At the end of October, 1864, Gen. William T. Sherman held Atlanta uncontested. So why did he dawdle?  Armies were known to do that, while they reinforced their troops and supply lines…or their leaders lay in drunken stupors, as the case may be.  In this case, Sherman was watching what Confederate General John Bell Hood was up to.  Hood had left Atlanta and tried to get Sherman to chase him north and west rather than raiding Georgia.  He was sitting in Alabama, feigning toward West Tennessee…and Sherman was just fine letting him go.  The excellent Civil War Daily project explains:

Sherman Still Waiting on Hood
– Would Rather Be Sacking Georgia

William Tecumseh Sherman badly wanted to march to the sea, laying waste to Georgia en route to Savannah. But the Confederate Army of Tennessee, commanded by John Bell Hood stood not in his way, but behind him. There was really no threat that Hood would fall upon his rear, but Sherman wanted to know just what the Rebels were planning before starting the march.
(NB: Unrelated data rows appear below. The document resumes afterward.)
cubic CsRbNaIrCl6 (space group F-43m) by MACE-MPA-0+D3(BJ) (machine-learned potential) -> average volume per atom 26.8 Å³ per atom
TiTaRe2 (space group Pmmm) by SevenNet-l3i5 (machine-learned potential) -> average volume per atom 15.9 Å³ per atom
YCu6Sb (space group P4/mmm) by HSE06 -> average volume per atom 15.8 Å³ per atom
tetragonal Au3Al (space group P4/mmm) by HSE06 -> average volume per atom 16.9 Å³ per atom
tetragonal In2GeO (space group I-42d) by LDA -> density of states N(E) averaged over approximately E_F ± 0.2 eV 0.113 states/eV per atom
La2CCl (space group R-3m) by HSE06 -> average volume per atom 23.6 Å³ per atom; vs lab value: volume 23.54 Å³/atom (diffraction)
Ta2AlCo5 (space group C222) by optB86b-vdW (remark: doubtful: it includes the strain energy of another functional's geometry) -> enthalpy of mixing ΔH_mix from the I4/mmm end members TaAl3 and TaCo3 -43.24 meV per atom
orthorhombic ordered Cd0.75Zn0.25Te (space group Pmm2) by Stillinger-Weber (force field) -> average volume per atom 32.5 Å³ per atom
monoclinic Ge5C (space group P2_1), [010] axis strained by +4.5%, remaining dimensions unchanged by GGA-PBEsol (remark: without LO-TO splitting) -> highest Γ-point phonon frequency 513 1/cm
tetragonal YScCu2 (space group P4/mmm) by HSE06 -> density of states N(E) averaged over approximately E_F ± 0.2 eV 0.500 states/eV per atom, Fermi-surface average of v_F 5.740 10⁵ m/s, arithmetic mean of the Voigt and Reuss shear moduli 36.06 GPa, E_VRH 93.52 GPa, C11 118.9 GPa, C12 50.22 GPa
trigonal W3RuN4 (space group P3m1) by GGA-PBEsol -> density of states N(E) averaged over approximately E_F ± 0.2 eV 0.627 states/eV per atom
AlSb by r²SCAN -> lattice parameter a 6.184 Å, calculated density 4.178 g/cm^3, average nearest-neighbor distance ⟨d_NN⟩ 2.678 Å, shortest Al nearest-neighbour distance 2.678 Å, longest Al bond length in the first coordination shell 2.678 Å; vs lab value: a = 6.14 Å (zincblende, 298 K), density 4.26 g/cm³ (300 K)
Ti2SiGe (space group P2/m) by HSE06 -> E_f -0.54 eV atom⁻¹
rhombohedral YCdNS (space group R-3m), using the YZnNS cell parameters by rVV10 -> lowest zone-center optical phonon frequency (negative if imaginary) 53.69 1/cm
monoclinic Y4SeS3Te2 (space group C2) by GGA-PBEsol -> incompressibility 47 GPa
C15 YNi2 by LDA (VWN) -> density of states N(E) averaged over approximately E_F ± 0.2 eV 0.512 states/eV per atom
MoO3-II (space group P2_1/m), (001) in-plane biaxial strain of +4.5% by LDA (remark: without LO-TO splitting) -> highest Γ-point phonon frequency 1024 1/cm; vs lab value: unstrained MoO3 (α, orthorhombic, Pnma): highest zone-centre phonon 995 cm⁻¹ (powder, Raman-active modes only, Raman scattering)
trigonal In3BN3P (space group P3m1) by HISS -> average volume per atom 14.4 Å³ per atom
V5Co (space group P2/m) by HSEsol -> calculated energy gap 0.00 eV
BaZnGe (space group P-6m2) by GGA-PBEsol (remark: doubtful) -> electron-phonon resistivity at 300 K 126.0 μΩ cm
monoclinic ordered Hf0.75Zr0.25S2 (space group C2/m) by HSE06 -> calculated energy gap 1.30 eV
tetragonal ordered GaP0.2As0.8 (space group I-4m2), +1.6% equibiaxial strain in (001), other strain components zero by TM (remark: doubtful: the cell isn't fully relaxed) -> strain energy 6.310 meV per atom, average of the two in-plane principal stresses (tension taken as positive) 2.700 GPa
cubic Li2SrOsO6 (space group Fm-3m) by HSE06 -> calculated energy gap 1.92 eV
monoclinic Ba2CaSnSe3S (space group Pm) by PET-MAD-S 1.6 (machine-learned potential) -> E_f -1.86 eV atom⁻¹
orthorhombic AlGa2NAs2 (space group Imm2), +2.25% strain applied along the [100] axis by r²SCAN (remark: without LO-TO splitting) -> highest Γ-point phonon frequency 461 1/cm
tetragonal GeSi6C (space group P-42m), using the SnSi6C cell parameters by GGA-PBEsol -> density of states N(E) averaged over approximately E_F ± 0.2 eV 0.074 states/eV per atom
orthorhombic Hf2Mo2C3N (space group Pmmm) by r²SCAN -> average volume per atom 11.4 Å³ per atom
orthorhombic Sr2Bi3 (space group Immm), using the Ba2Bi3 cell parameters by r²SCAN -> density of states N(E) averaged over approximately E_F ± 0.2 eV 0.436 states/eV per atom
tetragonal V4Si3GeS4 (space group I-42m) by rev-vdW-DF2 -> density of states N(E) averaged over approximately E_F ± 0.4 eV 0.637 states/eV per atom
tetragonal Ca3W2As6 (space group I4/mmm) by rev-vdW-DF2 -> E_f -0.38 eV atom⁻¹
trigonal InMnGaF6 (space group P312), +3% equibiaxial strain in (0001), other strain components zero by r²SCAN+rVV10 -> maximum spin magnetic moment on a single atom 4.464 μB, strain energy 11.62 meV per atom, average of the two in-plane principal stresses (tension taken as positive) 3.659 GPa
cubic BeZn3Te4 (space group P-43m), (001) in-plane biaxial strain of -3% by TM -> calculated energy gap 1.76 eV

The last he knew, Hood and his command were in Gadsden, Alabama, over 100 miles west of Atlanta. But the last he knew was from nearly a week prior. Though he still believed Hood to be stationary, Sherman had some idea where he might be leaning. With the incorrect news that P.G.T. Beauregard was now in command of the Army of Tennesse, Sherman posited in a letter to George Thomas, commanding the Army of the Cumberland via Nashville, that the new old commander “may go on to perfect Davis’ plan for invading Tennessee and Kentucky to make me let go of Atlanta.”

This was indeed Jefferson Davis’ plan, though Hood would take credit for it from nearly its inception. “I adhere to my former plan,” Sherman continued, “proved always you can defend the line of the Tennessee. Decatur and Chattanooga must be held to the death.” Sherman’s former plan, of course, was the march to the sea. Thomas would be left in command, and though smaller outposts could be neglected and even the railroad to Atlanta abandoned, cities such as “Nashville, Murfreesborough, Pulaski, and Columbia” were to be strengthended.

Thomas was not to do anything but defend the Tennessee line “unless you know that Beauregard follows me south.” Sherman gave Thomas command of all of the troops he was not taking with him to the sea. This was namely the Fourth Corps, once under Oliver Otis Howard, but now commanded by David S. Stanley, a career military man from West Point and a veteran of only the Western Theater of the war.

[On] the 27th, in a letter to Chief of Staff Henry Halleck, Sherman expressed only hope that in a few days he would “Be all ready to carry into effect my original plan.” Sherman assured Halleck: “I will await a few days to hear what head he makes about Decatur, and may yet turn to Tennessee; but it woudl be a great pity to take a step backward. I think it would be better even to let him ravage the State of Tennessee, provided he does not gobble up too many of our troops.”

In another letter to Halleck, which he would pen three hours later, Sherman noted that he was “pushing my preparations for the march through Georgia.” The day after (the 28th), Sherman would ask Halleck to reinforce Thomas so that he might begin his march to the sea – “I do not want to go back myself [into Tennessee] with the whole army, as that is what the enemy wants.”